TeacherAide
A weekly teaching aide for student developers

The First Epic

SESSION 4


ILLUSTRATING THE POINT

Statue of Adam Crumbles

In autumn 2002, at the Metropolitan Museum of Art in New York City, a priceless 15th century statue of Adam toppled and shattered while no one was in the room. Although vandalism was initially suspected, curators determined that the life-sized Venetian sculpture “buckled of its own accord” said Time magazine.

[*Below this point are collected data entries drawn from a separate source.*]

PBEsol gives Al5BNP3As2 (Pm) an E_form of -0.4 eV per atom.
WC predicts that Sr2SiO4 (I4/mmm) has a minimum optical phonon frequency ω_min at the Γ point (imaginary modes negative) of 145.2 cm⁻¹.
DFT results

compound; system; method; remark; electron work function [eV]
HfWSTe3; 2D sheet; DFT-PBEsol; doubtful; 4.95
TiSe2; sheet, +1% biaxial strain in its plane; DFT-PBEsol; -; 5.38
TaWMo2Se8; sheet; DFT-PBE; -; 5.35
FeBr2; sheet, +4% biaxial strain in its plane; DFT-HSE06; doubtful: this k-mesh is coarse for a metal; 5.45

Calculated properties

Si(100)-(2×1):H with one H on each dimer atom, etch step (*O)(*Si)(*SiH)SiH + HCl(g) → (*O)(*Si)SiHCl + *SiH2 (HCl breaking the Si-Si dimer bond; O inserted in one of its back bonds), 1.18 nm² cell; transition-state theory on RPBE//r2SCAN+rVV10 (remark: r2SCAN+rVV10 missed its lab check on barriers); log10 of the rate of crossing the barrier in s⁻¹ (from the gas at 1 Torr, per free site, 25 °C) -23.9; log10 of the rate of crossing the barrier in s⁻¹ (from the gas at 1 Torr, per free site, 250 °C) -12.2; log10 of the rate of crossing the barrier in s⁻¹ (from the gas at 1 Torr, per free site, 600 °C) -5.9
Calculated properties

Experimentally, CdS (F-43m) has a band gap of 2.5 eV (cubic, 298 K). According to HSEsol, zinc blende cadmium sulfide (F-43m) has a calculated Eg (direct) of 1.911 eV.
At the HSE06 level, a two-dimensional structure of aluminum chloride (C2/m) (3 monolayers) shows a calculated Eg (direct) of 6.759 eV.
At the HSE06 level, the (11-20) facet of In3P2Sb (P3m1) (4.4 Å thick) shows a calculated Eg (direct) of 2.381 eV.
According to PBE0@PBE, the (11-20) facet of ordered Mg0.5Zn0.5S0.5Se0.5 (P3m1) (4.0 Å thick) has a calculated Eg (direct) of 4.908 eV.
According to PBE0@PBE, Sn2SSe3 (Pm) has a calculated Eg (direct) of 1.993 eV.
According to GGA-PBE, AuLi3S2 (Ibam) has a calculated Eg (direct) of 1.997 eV.
According to HSE06@PBE, the (11-20) surface of CaBe2CS (P3m1) (6.9 Å film) has a calculated Eg (direct) of 2.721 eV.
In experiments on AlN (F-43m), the smallest direct gap is 5.93 eV (film, spectroscopic ellipsometry). At the HSE06@PBE level, the (110) facet of aluminum nitride (F-43m) (9.3 Å thick) shows a calculated Eg (direct) of 4.209 eV.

| Compound | Space group | System | Functional | Calculated VBM–CBM gap [eV] | expt. |
|---|---|---|---|---|---|
| Cd1 Mg1 Te2 | P3m1 | - | GGA-PBE | 1.2 | - |
| HgTe | - | (110) film, about 12 Å thick, with Se for the outermost Te | HSE06@PBE | 0.7 | - |
| Mn1 Na2 O8 Ta3 | R3m | - | GGA-PBE | 0.0 | - |
| tetragonal γ-LiAlO2 | - | (001) surface plane, 4.7 Å thick | revTPSS | 3.7 | - |
| cubic AlP | - | (110) surface plane, 11.6 Å thick | GGA-PBE | 1.3 | bulk AlP (F-43m): band gap 2.5 eV |
| Ga2 S1 Se1 | P-6m2 | - | optB88-vdW | 0.8 | - |
| β-GaS | - | atomically thin sheet, layer count 1 | HSE06@PBE | 3.3 | GaS (hexagonal layered, P63/mmc): optical gap 3.02 eV (few layers, film, 2 layers, UV-visible absorption spectroscopy) |
| Al4 As3 Ga1 Sb2 | R3m | (11-20) surface plane, 4.2 Å thick | HSE | 2.4 | - |
| Au6 Cu1 | R-3m | (11-20) surface plane, 7.3 Å thick | GGA-PBEsol | 0.0 | - |
| B1 N1 | P-6m2 | atomically thin sheet, 2-layer stack | PBE0@PBE | 6.4 | B1 N1 (P-6m2): optical gap 6.1 eV (film, 1 layer, 10 K, deep-UV reflectance and photoluminescence) |
| Nb1 O5 Ta1 | Cm | (010) surface plane, 3.9 Å thick | GGA-PBEsol | 2.6 | - |
| As2 Na2 Pd1 | Cmcm | - | r²SCAN | 0.4 | - |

Ca2Ir2Ge (Immm)
functional: r2SCAN+rVV10
mass per unit volume: 8.85 g cm⁻³
energy above the convex hull of competing phases: 70 meV atom⁻¹
energy of cohesion: 5.34 eV/atom
electronic DOS g(EF): 0.52 per eV per atom

cerium nickel germanide (CeNiGe) (F-43m)
functional: DFT-r2SCAN
mass per unit volume: 7.59 g cm⁻³
energy of cohesion: 4.85 eV/atom

nickel phosphide (NiP2) (Pnma)
functional: DFT-r2SCAN
mass per unit volume: 4.49 g cm⁻³
energy above the convex hull of competing phases: 62 meV atom⁻¹
energy of cohesion: 4.18 eV/atom
electronic DOS g(EF): 0.05 per eV per atom
lab value: NiP2 (C2/c): density = 4.62 g/cm³

Cs-Li-In-Bi compound Cs2LiInBi2 (Ibam)
functional: r2SCAN+rVV10
mass per unit volume: 5.85 g cm⁻³
energy of cohesion: 2.40 eV/atom

cubic Zr2C (Fd-3m)
functional: DFT-r2SCAN
mass per unit volume: 6.16 g cm⁻³
energy above the convex hull of competing phases: -3 meV atom⁻¹
energy of cohesion: 7.07 eV/atom
electronic DOS g(EF): 0.29 per eV per atom

Li-Mg-In compound Li2Mg2In (R-3m)
functional: DFT-r2SCAN
mass per unit volume: 2.89 g cm⁻³
energy above the convex hull of competing phases: 18 meV atom⁻¹
electronic DOS g(EF): 0.22 per eV per atom

mercury tungsten sulfide (HgW2S4) (P-6m2)
functional: r2SCAN+rVV10
mass per unit volume: 7.28 g cm⁻³
energy above the convex hull of competing phases: 66 meV atom⁻¹
energy of cohesion: 4.98 eV/atom

Ti3Mo (Cmcm)
functional: DFT-r2SCAN
mass per unit volume: 5.99 g cm⁻³
energy above the convex hull of competing phases: 64 meV atom⁻¹
energy of cohesion: 4.92 eV/atom
electronic DOS g(EF): 1.17 per eV per atom

AsHO2 (Pc)
functional: r2SCAN+D4
mass per unit volume: 3.48 g cm⁻³
energy above the convex hull of competing phases: 29 meV atom⁻¹

MoTcCH (P3m1)
functional: DFT-r2SCAN
mass per unit volume: 9.16 g cm⁻³
energy above the convex hull of competing phases: 312 meV atom⁻¹
energy of cohesion: 5.29 eV/atom
electronic DOS g(EF): 0.50 per eV per atom

SrZnSi (P63/mmc)
functional: DFT-r2SCAN
mass per unit volume: 4.21 g cm⁻³
electronic DOS g(EF): 0.18 per eV per atom
lab value: density = 4.13 g/cm³ (Ni2In type, direct density measurement)

MgBeSi (P63/mmc)
functional: DFT-r2SCAN
mass per unit volume: 2.19 g cm⁻³
energy of cohesion: 3.38 eV/atom
electronic DOS g(EF): 0.133 per eV per atom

“It will take a great deal of time and skill, but the piece can be restored,” the museum’s director said.                                Citation: “Museum to mend shattered statue,” BBC News (10-10-02)

Good Thinking

The greatest mistake of education has been to assume that intelligent people are automatically good thinkers. High intelligence does not ensure effective thinking--it may actually make a person a poor thinker. For example, a highly intelligent person can take any view on a subject and then use his intelligence to defend that view. The more perfect the defense, the less chance the thinker has of actually exploring the subject. Other aspects of the intelligence trap include the need to be right, the need to show oneself to be more clever than others, critical rather than constructive thinking, and reactive thinking rather than projective thinking.       Citation: Feedback. Leadership, Vol. 6, no. 3.

THE MORE YOU KNOW

Our choices always have consequences; either good consequences or bad consequences. For Adam and Eve, their choice brought bad consequences for them and the rest of mankind. Before they made their tragic choice, Adam and Eve enjoyed the benefit of living life free from every circumstance that would bring problems. What are problems? That is exactly what Adam and Eve would have asked before their fall because they did not have any problems…none.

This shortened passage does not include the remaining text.